Pre-Recount Evidence

a)          The first category of evidence mainly relates to allegations by the first respondent against the petitioner and the second respondent.  In his own affidavits and in numerous affidavits by his witnesses, the first respondent testifies about:

-      what he calls character assassinating statements allegedly made against him during the campaigns, polling and post-polling days, by the petitioner and some of his supporters;

-      attacks on his home at Lungujja on 15th and 16th February, 2011, by a group of people allegedly led by Mukiibi Sserunjogi, PW4, and the petitioner, PW1;

-      about utterances purportedly made by the petitioner on 28th February, 2011, at a campaign rally for Mayor Joyce Ssebugwawo at Lugala, (affidavit RA1.3 by Ssalongo Nsubuga John) to the effect that the petitioner declared himself M.P. Lubaga North Constituency and allegedly threatened to kill the petitioner and other Indians or chase them out of Uganda as Iddi Amin did in 1971;

-      about DR forms that were not signed by the presiding officers at various polling stations;

-      about DR forms which showed crossings or over-writings in the record of his votes;

-      about DR forms which showed that some of the presiding officers could not properly record the votes cast at the polling station or for a particular candidate; and

-      about missing signatures of his agents on some of the DR forms.

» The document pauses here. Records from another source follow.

Simulation summary

hcp Ni(0001) slab [P6₃/mmc, no. 194], 10.2-Å-thick slab
functional: DFT-LDA
net magnetic moment μ: 0.6 μB per atom

MnO₂, film, in (100) orientation,, t ≈ 9 Å, outermost O atoms replaced with S
functional: r2SCAN meta-GGA
net magnetic moment μ: 1.0 μB per atom

tetragonal NbZr₂VO₈ [I-4, no. 82]
functional: rev-vdW-DF2
net magnetic moment μ: 0.2 μB per atom

tetragonal Fe₂KAs₂(101) slab [I4/mmm, no. 139], 7.2-Å-thick slab
functional: DFT (PBE)
net magnetic moment μ: 0.6 μB per atom

hexagonal BiMn(10-10) slab [P6₃/mmc, no. 194], 14.9-Å-thick slab
functional: DFT-LDA
net magnetic moment μ: 1.7 μB per atom

hexagonal Co₉RhIr₂ [P-62m, no. 189]
functional: revPBE
net magnetic moment μ: 1.4 μB per atom

orthorhombic Ni₂Pt₂Co [Imm2, no. 44]
functional: PW91
net magnetic moment μ: 0.8 μB per atom

tetragonal AlMn(110) slab [P4/mmm, no. 123], 11.6-Å-thick slab
functional: DFT-LDA
net magnetic moment μ: 1.3 μB per atom

orthorhombic FeMgF₄ [Cmmm, no. 65]
functional: HSEsol
net magnetic moment μ: 0.7 μB per atom

Mn₂AsPS₆, ultrathin sheet
functional: HSE06 hybrid DFT
net magnetic moment μ: 0.4 μB per atom

tetragonal GaMnNi₂(100) slab [I4/mmm, no. 139], 7.5-Å-thick slab
functional: r2SCAN meta-GGA
net magnetic moment μ: 1.2 μB per atom

orthorhombic FeCo [Cmmm, no. 65]
functional: r2SCAN meta-GGA
net magnetic moment μ: 2.3 μB per atom
experiment: FeCo (Pm-3m): saturation moment per atom = 2.4 μB (nearly complete atomic order)

tetragonal FeCa₂O₃Cl [P4/nmm, no. 129], ultrathin sheet, 1-layer
functional: PBE+D3(BJ)
net magnetic moment μ: 0.6 μB per atom

trigonal InAsCrO₆ [P312, no. 149]
functional: DFT (PBEsol)
net magnetic moment μ: 0.2 μB per atom

monoclinic Cr₂Ti₃N₅ [C2/m, no. 12]
functional: DFT (PBEsol)
net magnetic moment μ: 0.4 μB per atom

FeCo2Zn [P4/mmm]
functional: DFT (PBE)
net magnetic moment μ: 1.3 μB per atom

In counter to this evidence the petitioner filed affidavits from several witness in rebuttal.  The second respondent had affidavit R2.1, by Engineer Prof. Bedom Kiggundu on record in that regard.

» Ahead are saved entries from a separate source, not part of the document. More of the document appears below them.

Simulation summary

* AlGaRh$_2$ (space group Fm$\bar{3}$m, No. 225): DFT (r2SCAN) density 9.41 g/cm³, energy above competing phases 2 meV/atom, cohesive energy 5.27 eV/atom, states at Fermi level 0.25 per eV per atom
* surface of H$_3$C–Si–O–Si(NH)–Br dimers (strain ε = −1%): DFT (PBE) strain and crowding energy 1.21 eV per dimer
* MoTe2, doped with 10^19.8 cm⁻³ Nb, grown at 550 °C with anion share 0.7: r2SCAN (remark: an upper limit) log10 of the compensating charge per cm³ 12
* 1.4 µm of Al4AsSb3, doped to 1e15 cm⁻³: PBE phonon scattering with HSE06-matched bands in an energy-diffusion equation electrons' drift velocity at breakdown 0.525 10⁷ cm/s
* LiO$_4$VZn (space group R$\bar{3}$, No. 148): DD-r2SCANH with spin-orbit coupling computed band gap 6.63 eV
* CsGa$_4$LiPt$_3$ (space group P4/mmm, No. 123): DFT (PBE) computed band gap 0.00 eV
* BiHgNZr$_2$ (space group P$\bar{3}$m1, No. 164): DFT (r2SCAN) formation energy -0.92 eV per atom
* delafossite YCuO2 (space group R-3m): DD-r2SCANH with spin-orbit coupling excess of the least direct gap over the band gap by DD-r2SCANH 0.09 eV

Court would only repeat what it did state so many times during the trial in relation to the spectrum of the evidence in question.  Without a specific counter petition, in which clear specific reliefs are sought, such evidence by a respondent in useless.  It serves no purpose at all.  Court cannot issue any specific orders based upon it in the absence of any relevant pleading and prayer.


In my own view, the position in the instant petition is different from that that pertained in Ngoma Ngime Vs. Hon. Winnie Byanyima And Election Commission, Election Petition Appeal No.25 of 2006, which learned counsel for the petitioner has cited in the final submissions in this regard.  It seems to me that what, particularly, places this petition in sui generis is the fact that the petitioner and the first respondent was each declared by the second respondent to be the winner of the station. 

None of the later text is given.